HPCL Q3 Profit Jumps 35% on Refining Margin Boost
New Delhi, Jan 21 (PTI) Hindustan Petroleum Corporation Ltd (HCPL) on Wednesday reported a 35 per cent jump in net profit in the December quarter on the back of an increase in refining margins.

Standalone net profit of Rs 4,072.49 crore in the October-December period -- the third quarter of the 2025-26 fiscal year -- compared with Rs 3,022.90 crore earning in the same period a year back, according to a company statement and stock exchange filing.

The company, which operates two refineries in Mumbai and Vizag that convert crude oil pumped out of ground and below seabed into fuels like petrol and diesel, processed a slightly lower crude at 6.38 million tonnes in the third quarter.

But its earning from turning every barrel of crude into fuel rose to USD 8.85 as compared to USD 6.01 per barrel in Q3 of the previous financial year.

Revenue from operations rose to Rs 1.24 lakh crore from Rs 1.19 lakh crore.

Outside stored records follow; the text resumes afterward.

Calculated properties

HSE12+SOC gives Ag2GeTe3 (space group Cm) a mean atomic volume of 31.5 A^3/atom.

MN15-L gives SrSnTe2 (space group Cm) a hole effective mass (harmonic mean over directions) of 0.186 m0.

HISS predicts that VSi2 (space group Fddd) (on the lattice of TiSi2) has a DOS within ~0.2 eV of E_F of 0.234 states/eV per atom.

AM05 gives ZnCd4SeTe4 (space group Imm2) an E_f of -0.32 eV per atom.

DFT-HSE06 predicts that Au4CuSn3 (space group Pmm2) has a calculated energy gap of 0.00 eV.

HSE06+D3 predicts that Al4Te3SeAt4 (space group P1) (remark: without LO-TO splitting) has a maximum zone-center phonon frequency (no LO-TO splitting) of 399 cm⁻¹.

DFT-PBEsol predicts that BaSrMg2Si2 (space group P4mm) has a calculated energy gap of 0.00 eV.

DFT-HSE06 gives CaLaPdCu (space group Amm2) an E_f of -0.53 eV per atom.

PBEsol+DMFT gives Ca2MnNi2 (space group C2/m) a maximum dynamically screened moment of a d shell in the paramagnetic state of 3.432 μ_B and a maximum instantaneous local moment of a d shell of 3.567 μ_B.

DD-RSH-CAM predicts that lanthanum oxytelluride (space group I4/mmm) (+1.5% axial strain in the [110] direction) has a calculated min. direct gap of 3.209 eV.

DFT-r2SCAN predicts that ordered AlP0.4Sb0.6 (space group I-4m2) has a conduction-band effective mass of 0.25 m0.

PET-OMat-S (machine-learned potential) predicts that InTiAl2Sb4 (space group I-4) has a G_VRH of 15.64 GPa, an E_Hill of 42.16 GPa, a single-crystal elastic constant C11 of 60.57 GPa, a single-crystal elastic constant C12 of 41.06 GPa, a single-crystal elastic constant C13 of 37.93 GPa and a single-crystal elastic constant C33 of 60.17 GPa.

HISS+SOC predicts that ZnIn2GeN4 (space group I-42m) has a calculated energy gap of 2.27 eV.

GFN1-xTB (tight binding) predicts that Si4GeSn3 (space group P2) has a mean atomic volume of 24.8 A^3/atom.

DFT (LDA) gives BeCuAgGeS4 (space group I-4) (remark: doubtful: it includes the strain energy of another functional's geometry) an E_f of -0.52 eV per atom.

DFT (LDA) predicts that CsRb2MgBr5 (space group Immm) has a calculated min. direct gap of 3.634 eV.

orthorhombic Sr₅Si₂P₆ in Pbam, #55 was studied in hybrid DFT (HSE06), where its calculated band gap equals 0.87 eV.
Within hybrid DFT (HSE06), orthorhombic Bi₃NbO₇ in C222₁, #20 is found to have a calculated band gap of 3.01 eV.
tetragonal KCuO in I4/mmm, #139 was studied in hybrid DFT (HSE06), where its calculated band gap equals 2.84 eV.
Within hybrid DFT (HSE06), rhombohedral MgZr(BO₃)₂ in R3̄, #148 is found to have a calculated band gap of 6.13 eV.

Simulation summary

Q: What does SevenNet-0 (machine-learned potential) give for hexagonal Co5In (P-62m, hexagonal)?
A: The volume is 12.5 Å^3/atom.

Q: What does optB86b-vdW give for rhombohedral ZnSiSe3 (R-3, rhombohedral)?
A: The harmonic mean of the directional hole effective masses is 0.357 m_e.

When MoGeSi(100) surface (P4/nmm) (film 3.4 angstroms in thickness) is calculated with HSE06 (remark: doubtful: it includes the strain energy of another functional's geometry), the surface energy γ is 2.13 J/m2.
When the (001) surface of SrSeO3 (P21/m) (18.7 Å film) is calculated with WC (remark: doubtful: it includes the strain energy of another functional's geometry), the surface energy γ is 0.35 J/m2.
We ran r²SCAN on the (001) surface of CeAgSi2 (cerium silver silicide) (Cmcm) (film 8.3 angstroms in thickness) (remark: doubtful: it includes the strain energy of another functional's geometry) and found that its surface energy γ is 1.30 J/m2.
When the (110) surface of Ti-Ir-Au compound Ti4IrAu (P4/mmm) (film 8.6 angstroms in thickness) is calculated with r²SCAN+SOC (remark: doubtful: it includes the strain energy of another functional's geometry), the surface energy γ is 2.12 J/m2.
When the (110) surface of Fe8Ni (I4/mmm) (11.9 Å film) is calculated with EAM (force field), the surface energy γ is 1.65 J/m2.
We ran vdW-DF2 on Si2CSn(100) surface (Fmm2) (film 9.2 angstroms in thickness) (remark: doubtful: it includes the strain energy of another functional's geometry) and found that its surface energy γ is 0.79 J/m2.
When the (101) surface of Pd-Al compound Pd3Al (I4/mcm) (film 6.7 angstroms in thickness) is calculated with r²SCAN+SOC (remark: doubtful: it includes the strain energy of another functional's geometry), the surface energy γ is 1.54 J/m2.
When Ga5N2PAs2(11-20) surface (R3m) (film 5.5 angstroms in thickness) is calculated with HSE06 (remark: doubtful: it includes the strain energy of another functional's geometry), the surface energy γ is 0.50 J/m2.
We ran SevenNet-l3i5 (machine-learned potential) on the (100) surface of beta-MoGe2 (I4/mmm) (8.2 Å film) and found that its surface energy γ is 1.48 J/m2.
When the (100) surface of BaLaFeO4 (barium lanthanum iron oxide) (I4mm) (film 5.6 angstroms in thickness) is calculated with r²SCAN, the surface energy γ is 1.00 J/m2.
When the (001) surface of TaTi4C5 (tantalum titanium carbide) (I4/m) (film 6.5 angstroms in thickness) is calculated with PBEsol, the surface energy γ is 1.88 J/m2.
When the (110) surface of Sc-Ru-Pd compound Sc5RuPd4 (P4/mmm) (film 4.6 angstroms in thickness) is calculated with HSE03 (remark: doubtful: it includes the strain energy of another functional's geometry), the surface energy γ is 1.39 J/m2.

For the nine months ended December 31, standalone net profit soared 206 per cent to Rs 12,274 crore. This was due to "resilient refinery performance with 5.8 per cent increase in throughput (19.61 million tonnes) and steady growth in marketing with 3.6 per cent increase in sales volumes (38.45 million tonnes)," the statement said.

HPCL said it has made continuous progress on reduction of debt-equity ratio -- 0.89 as on December 31, 2025 as compared to 1.07 as on September 30, 2025.

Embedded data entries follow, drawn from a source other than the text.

At the PBEsol level, Cd1 Na1 [Pmmn, no. 59] (remark: without LO-TO splitting) shows a highest-frequency Γ mode without LO–TO splitting of 205 cm^-1.
At the PET-OMAD-S (machine-learned potential) level, Ga1 In2 P2 Sb1 [P3m1, no. 156] (remark: without LO-TO splitting) shows a highest-frequency Γ mode without LO–TO splitting of 333 cm^-1.
According to PET-MAD-S 1.6 (machine-learned potential), Th1 Zn2 [P6/mmm, no. 191] ([1$\bar{1}$00], [11$\bar{2}$0] shear strain component = +3.6%) (remark: without LO-TO splitting) has a highest-frequency Γ mode without LO–TO splitting of 180 cm^-1.
According to CHGNet 0.3.0 (machine-learned potential), Hg2 Se1 Te1 [R3m, no. 160] (remark: without LO-TO splitting) has a highest-frequency Γ mode without LO–TO splitting of 102 cm^-1.
At the vdW-DF-C09 level, Fe1 Li1 N1 [P6$_3$mc, no. 186] (+1.5% strain applied along the [0001] axis) (remark: without LO-TO splitting) shows a highest-frequency Γ mode without LO–TO splitting of 725 cm^-1.
At the SevenNet-0 (machine-learned potential) level, O5 V1 W1 [Pmc2$_1$, no. 26] (remark: without LO-TO splitting) shows a highest-frequency Γ mode without LO–TO splitting of 929 cm^-1.
At the PBEsol level, Cu1 Ti3 [Pm$\bar{3}$n, no. 223] (remark: without LO-TO splitting) shows a highest-frequency Γ mode without LO–TO splitting of 305 cm^-1.
At the LDA level, cubic antiperovskite lithium oxybromide (remark: without LO-TO splitting) shows a highest-frequency Γ mode without LO–TO splitting of 509 cm^-1.
At the LDA level, lithium metasilicate [Cmc2$_1$, no. 36] (remark: without LO-TO splitting) shows a highest-frequency Γ mode without LO–TO splitting of 1031 cm^-1.
According to SevenNet-0 (machine-learned potential), Al1 O6 Y3 [R3, no. 146] (remark: without LO-TO splitting) has a highest-frequency Γ mode without LO–TO splitting of 616 cm^-1.
At the CHGNet 0.3.0 (machine-learned potential) level, B2 ruthenium aluminide (remark: without LO-TO splitting) shows a highest-frequency Γ mode without LO–TO splitting of 164 cm^-1.
At the PBEsol level, O3-NaScO2 [R-3m] (+3% biaxial strain in the (0001) plane) (remark: without LO-TO splitting) shows a highest-frequency Γ mode without LO–TO splitting of 500 cm^-1.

[r2SCAN ΔSCF] InGaZnO4 (indium gallium zinc oxide) (No. 10), (Sn_Ga–Mg_Zn) defect complex, Ga and Zn ordered in rows, charge +1, atom: O with 1 Ga at 1.91 Å, 1 Mg at 1.99 Å, 1 Sn at 1.99 Å and 1 Zn at 2.41 Å, 2.0 Å from the defect (remark: such values missed their lab check): core-level O 1s binding-energy shift (relative to the same site in the perfect crystal) = 0.70 eV, core-level O 1s binding-energy shift (relative to the mean over O's sites in the perfect crystal) = 0.96 eV, initial-state part of the O 1s shift (relative to the same site in the perfect crystal) = 0.60 eV, final-state (screening) part of the O 1s shift (relative to the same site in the perfect crystal) = 0.10 eV
[PBEsol on rescaled r2SCAN geometries] TiSi (titanium monosilicide) (No. 62), C bound to the Si vacancy (remark: not checked against measurements): log10 of the vacancies per host atom needed to trap half of the C (100 °C) = -34.4, log10 of the vacancies per host atom needed to trap half of the C (400 °C) = -19.5, log10 of the vacancies per host atom needed to trap half of the C (800 °C) = -12.6
[r2SCAN meta-GGA] WSi2 (tungsten silicide) (No. 139), freestanding (101) thin film (t = 2.97 nm), 30 atomic layers, Si termination top and bottom, bulk-truncated d12(Si–W) = 0.99 Å, 300 K, I ∥ [010], site-projected within atomic spheres: share of the ballistic conductance (layer 7 from the top, Si) = 0.5 %, share of the ballistic conductance (layer 8 from the top, W) = 5.0 %, share of the ballistic conductance (layer 9 from the top, Si) = 0.4 %, share of the ballistic conductance (layer 10 from the top, Si) = 0.4 %, share of the ballistic conductance (layer 11 from the top, W) = 3.8 %, share of the ballistic conductance (layer 12 from the top, Si) = 0.3 %
[r2SCAN + Boltzmann transport with a constant mean free path] TlCu4S3 (thallium copper sulfide) (No. 123), geometry optimized at the r²SCAN level (remark: this method missed its lab check; so anisotropic that a polycrystal's value can lie far from the mean): ordinary weak-field Hall coefficient at 295 K (negative if electron-like) (field along a) = 6.15 ×10⁻¹⁰ m³/C, ordinary weak-field Hall coefficient at 295 K (negative if electron-like) (field along c) = 7.62 ×10⁻¹⁰ m³/C, ordinary weak-field Hall coefficient at 295 K (negative if electron-like) (averaged over directions) = 6.64 ×10⁻¹⁰ m³/C
[r2SCAN+rVV10] Hf0.5Zr0.5O2 (polar orthorhombic Pca2₁) doped with Er on 6.25% of the cation sublattice and charge-balanced by vacancies on 1.56% of O sites, Hf15Zr15Er2O63 SQS (one configuration), (001) film, in-plane strain 0% biaxial, single domain, long axis labelled 1, polarization axis labelled 3 with its sense taken from the fluorite parent (remark: not checked against measurements): piezoelectric constant d33,f of a clamped film (along its normal) = -3.71 pm/V
[r2SCAN-D4//PBE0-D3(BJ)] the gas-phase reaction P(OH)3 → P(OH)2 + OH (remark: not checked against measurements): bond dissociation enthalpy at 298 K = 423.0 kJ/mol
[PBEsol ΔSCF on r2SCAN+rVV10 geometries] bare RuAl(110) surface, surface Al atom (bonded to 6 Ru and 2 Al, and to O of the adsorbate; 0.1 Å above the adsorbate-free surface's top heavy atom) beside intact adsorbed CF3COOH, surface coverage 1.00 nm⁻² (remark: its lab check passed, but had no case like this; its calibration, in a metal, may not carry over): core-level Al 2p3/2 binding energy (from the Fermi level, calibrated to one measured line) = 72.33 eV
[rev-vdW-DF2//r2SCAN+rVV10] otherwise H-covered 4H-SiC(000-1), reaction AlCl3(g) → AlCl2* + Cl* (dissociative adsorption) at two neighbouring top atoms (bare C and bare C), 0.98 nm² cell (remark: not checked against measurements): adsorption energy before reaction (negative if bound) = -3.24 eV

Simulation summary

BaCdAsH (#129) | DD-r2SCANH with spin-orbit coupling | DD-r2SCANH minimum direct gap minus fundamental gap 0.00 eV
CuHgSeI (#55) | DD-r2SCANH with spin-orbit coupling | DD-r2SCANH minimum direct gap minus fundamental gap 0.00 eV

Computed values

beryllium manganese aluminum oxide BeMnAl₂O₆ [P2₁, #4]; r2SCAN+U; average volume per atom: 8.5 Å³ per atom
Li₁₃Sn₅ intermetallic [P3̄m1, #164]; r2SCAN meta-GGA; average volume per atom: 18.0 Å³ per atom [expt.: volume 18.20 Å³/atom (diffraction)]
RbAu intermetallic [Fm3̄m, #225]; HSEsol; average volume per atom: 42.0 Å³ per atom [expt.: RbAu (Pm-3m): volume 34.64 Å³/atom (diffraction)]
potassium vanadium oxide KV₂O₄ [Immm, #71]; r2SCAN+U; average volume per atom: 12.2 Å³ per atom
manganese iron fluoride MnFeF₆ [P1̄, #2]; r2SCAN meta-GGA; average volume per atom: 12.3 Å³ per atom
Bi₂C₄₀(CO₃)₃ [P321, #150]; r2SCAN+rVV10; average volume per atom: 9.7 Å³ per atom
NaLuCr2O8 [I-4]; r2SCAN meta-GGA; average volume per atom: 11.6 Å³ per atom
hafnium cobalt copper boride Hf₃Co₄CuB₂ [P4/mbm, #127]; r2SCAN meta-GGA; average volume per atom: 12.5 Å³ per atom
NiF3 [R-3]; r2SCAN+rVV10; average volume per atom: 10.3 Å³ per atom
YMnPt intermetallic [Pnma, #62]; r2SCAN meta-GGA; average volume per atom: 20.2 Å³ per atom
ZnMnSe2 [I-42d]; r2SCAN+rVV10; average volume per atom: 23.5 Å³ per atom
lithium yttrium gallium silicide Li₄Y₂GaSi [Pmma, #51]; GGA-PBE; average volume per atom: 20.8 Å³ per atom
rubidium lithium tungsten oxide RbLiWO₄ [P6₃, #173]; GGA-PBE; average volume per atom: 19.3 Å³ per atom
D019 MgCd3 [P63/mmc]; r2SCAN meta-GGA; average volume per atom: 20.9 Å³ per atom [expt.: volume 21.22 Å³/atom (diffraction)]
iron cobalt phosphide Fe₃CoP₄ [Pmc2₁, #26]; r2SCAN meta-GGA; average volume per atom: 11.3 Å³ per atom
iron molybdenum oxide FeMoO₄ [C2/m, #12]; r2SCAN meta-GGA; average volume per atom: 10.6 Å³ per atom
DFT-PBEsol run on Ti3V3MoNi (R-3) finished: mean atomic volume = 14 Å3/atom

"Two new grades of crude oil were processed during Q3 FY26, taking the total number of new grades processed during 9M FY26 to seven," it said.

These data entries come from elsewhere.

Q: What does r²SCAN shifted to the HSE06 gap with spin–orbit coupling give for silver bismuth sulfide (AgBiS2) (space group R-3m, no. 166)?
A: The theoretical absorption onset relative to the band gap is 0.87 eV, the lowest photon energy with direct absorption coefficient α_dir ≥ 10 μm⁻¹ is 2.36 eV, the direct absorption coefficient at 589 nm is 0.00 per μm and the theoretical maximum power conversion efficiency of a 0.5 μm thick solar cell from direct absorption is 9.4 %.

Q: What does r²SCAN+rVV10 shifted to the HSE06 gap give for BiGaSe3 (space group Ama2, no. 40)?
A: The theoretical absorption onset relative to the band gap is 0.36 eV, the lowest photon energy with direct absorption coefficient α_dir ≥ 10 μm⁻¹ is 2.59 eV, the direct absorption coefficient at 589 nm is 0.65 per μm and the theoretical maximum power conversion efficiency of a 0.5 μm thick solar cell from direct absorption is 16.5 %.

Q: What does r²SCAN shifted to the HSE06 gap give for YVCo2Sb2 (space group Pmn2_1, no. 31)?
A: The theoretical absorption onset relative to the band gap is 0.15 eV, the lowest photon energy with direct absorption coefficient α_dir ≥ 10 μm⁻¹ is 1.70 eV, the direct absorption coefficient at 589 nm is 60 per μm and the theoretical maximum power conversion efficiency of a 0.5 μm thick solar cell from direct absorption is 28.9 %.

Q: What does r²SCAN shifted to the HSE06 gap with spin–orbit coupling give for Ca2YPaSb4 (space group P2/m, no. 10)?
A: The theoretical absorption onset relative to the band gap is 0.31 eV, the lowest photon energy with direct absorption coefficient α_dir ≥ 10 μm⁻¹ is 1.08 eV, the direct absorption coefficient at 589 nm is 44 per μm and the theoretical maximum power conversion efficiency of a 0.5 μm thick solar cell from direct absorption is 3.7 %.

First-principles data

Ag6Au2V in C2/m | MACE-MPA-0 (machine-learned potential) (remark: not the ground state) | ΔHf 0.07 eV per atom
HgMg3Se4 in Pmm2 | PBEsol | crystallographic density Dx 4.562 g/cc | mean nearest-neighbor separation 2.580 Å | lattice parameter a 4.254 Å | unit-cell edge length b 8.460 Å | c-axis length 5.961 Å | mean Mg-site bond distance (CN = 4) 2.571 Å
Be2SnGePAs3 in P1 | PBEsol | electron effective mass m* 0.31 m_0
MoCrAs2 in Pmc21, under 12 GPa pressure | r2SCAN | density of states within about 0.2 eV of the Fermi energy 0.648 states/eV per atom
BiScZn in P4/nmm | SCAN | density of states within about 0.2 eV of the Fermi energy 0.493 states/eV per atom
TlSrO6I in P312, -3% [1-100] uniaxial strain, lateral dimensions fixed | HSE06 | calculated minimum direct band gap 3.623 eV | energy relative to the unstrained structure 8.637 meV atom⁻¹ | σ (uniaxial, tension positive) -5.764 GPa
Hf2SSe3 in Pm | LDA (remark: doubtful: it includes the strain energy of another functional's geometry) | ΔHf -1.41 eV per atom
Si3Ru2C2N3 in R3m, under 16 GPa pressure | r2SCAN | volume per atom 8.5 Å3/atom
CdFe2Ti in P4/mmm | PBEsol (remark: doubtful) | aggregate compressional wave velocity VP 5.173 km s⁻¹ | transverse acoustic velocity vT in polycrystalline form 2.823 km s⁻¹ | θD^el 390.2 K
GaAlIn2Se4 in P1 | r2SCAN | electron effective mass m* 0.19 m_0
Bi2Sb2S3Te3 in P2/m | r2SCAN+D3(BJ) | volume per atom 29.8 Å3/atom
CS14 in R-3m, under 2 GPa pressure | HSE06+D3 | calculated band-gap energy 3.46 eV
α-MnMoO4-type VCrO4, under 4.5 GPa pressure | PBE0 | maximum local spin moment 2.808 μB [lab value: VCrO4 (Cmcm) at ambient pressure: ordered moment = 2.1 μB (for Cr, 4.2 K)]
Ta2TiO6 in C2/m, C2/m order with 33% unlike pairs | PBEsol (remark: doubtful) | ΔHf -2.87 eV per atom
RhTa3 in Cmcm | PBEsol | ΔHf -0.21 eV per atom
Ni2Co4Ir in R3m | r2SCAN | volume per atom 11.5 Å3/atom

- trigonal CsCo₂Cl₅ (P31m, No. 157): r²SCAN+U+rVV10 highest magnetic moment on any atom 2.54 Bohr magnetons, J_s 0.00 T, ferromagnetic stabilization energy relative to the lowest competing magnetic order -11 meV per magnetic atom
- Li2CoO3 (C2/m): r²SCAN+U+rVV10 highest magnetic moment on any atom 0.93 Bohr magnetons, J_s 0.00 T, ferromagnetic stabilization energy relative to the lowest competing magnetic order -5 meV per magnetic atom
Formula  Space group  Case  Functional  Remark  E_f [eV]
scandium indium nitride (Sc6InN7)  C2/m  neutral scandium-site vacancy (site 3 of 3), 42-atom cell, chemical potentials of the pure elements  DFT (PBE)  doubtful: it includes the strain energy of another functional's geometry  9.2
lead zirconium titanium oxide (Pb3ZrTi2O9)  Cm  neutral titanium-site vacancy (6-fold site), 30-atom cell, chemical potentials of the pure elements  DFT (PBE)  doubtful: it includes the strain energy of another functional's geometry  13.0
hafnium diboride  P-3m1  neutral nitrogen interstitial, 54-atom supercell, B-rich conditions  DFT-LDA  doubtful: it includes the strain energy of another functional's geometry  2.7
Co2NiSi6  Immm  neutral Si vacancy (4-fold site), 36-atom cell, from the pure elements  DFT (PBE)  -  2.1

First-principles data

1. MnFe(101) slab [P4/mmm, #123], t_film = 11.9 Å: PBEsol (remark: doubtful) work function 5.16 eV
2. rhodium germanide(001) slab [Pnma, #62], t_film = 9.7 Å: PBEsol work function 4.63 eV
3. orthorhombic PtSi [Pnma], (010) surface, 7.2 Å film: LDA work function 4.99 eV; vs observed: PtSi (Pnma): work function 4.97 eV
4. NiCu [C2/m], (100) surface, 4.0 Å film: PBEsol work function 5.12 eV
5. NiAuCu2In2(11-20) slab [P3m1, #156], t_film = 6.6 Å: PBEsol work function 4.58 eV
6. In3PAsSb, (100) thin film, film thickness ca. 9 Å, Miller indices {100} in the underlying tetragonal lattice, N substitution at the outermost As positions: PBE work function 4.74 eV
7. RhIrO4(100) slab [Cmmm, #65], t_film = 9.6 Å: PBE work function 6.31 eV
8. TaSnSe4 [P2/m, #10], two-dimensional crystal, 2 layers thick: r2SCAN+rVV10 work function 5.47 eV
9. NiAg, (110) thin film, ~8 Å thick, outermost Ag replaced by Li: vdW-DF2 work function 3.09 eV
10. carbon [Fmmm, #69], two-dimensional crystal, 4 layers thick: HSE06 work function 4.27 eV; vs observed: C (graphene): work function 4.92 eV (monolayer, single layer, CVD-grown, wet-transferred, KPFM)
11. Ta2NbC3(010) slab [Immm, #71], t_film = 4.4 Å: PBE work function 3.46 eV
12. NiSi, (001) film, about 8 Å thick, with Ti for the outermost Ni: PW91 work function 3.78 eV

Capex during the quarter under review was Rs 4,976 crore, taking cumulative in the first nine months of the fiscal year to Rs 11,094 crore.

This was "focused on strengthening refining and marketing infrastructure, including investments in subsidiaries and joint venture companies to build additional capacities, new business lines and improving operating efficiencies," HPCL said.

Giving operational details, the company said it commissioned residue upgradation facility (RUF) at Visakh Refinery, featuring the world's first and largest LC-Max unit. With a capacity of 3.55 million tonnes per annum, this LC-Max–based RUF is among the world's most advanced facilities, enabling 93 per cent conversion of bottom-of-the-barrel residues into high-value distillates.

"The unit enhances the refinery's ability to process heavier and opportunity crudes while improving the Nelson Complexity Index of the refinery to 11.6.

"This state-of-the-art facility maximises recovery of high-value products from crude oil with minimal residue generation," it said.

HPCL said it has completed 90 per cent of physical construction of the 9 million tonnes refinery in Rajasthan.

"Crude oil has been received in refinery tanks and crude-in in crude distillation unit (the primary unit processing crude) is expected by the end of January, 2026."

HP Aviation refuelling facility commenced at Navi Mumbai International Airport during the quarter, taking the total jet fuel refuelling facilities to 59.

HPCL commissioned 321 petrol pumps during the quarter to take the total to 24,572. Also, five new LPG distributors were added, taking the total to 6,389.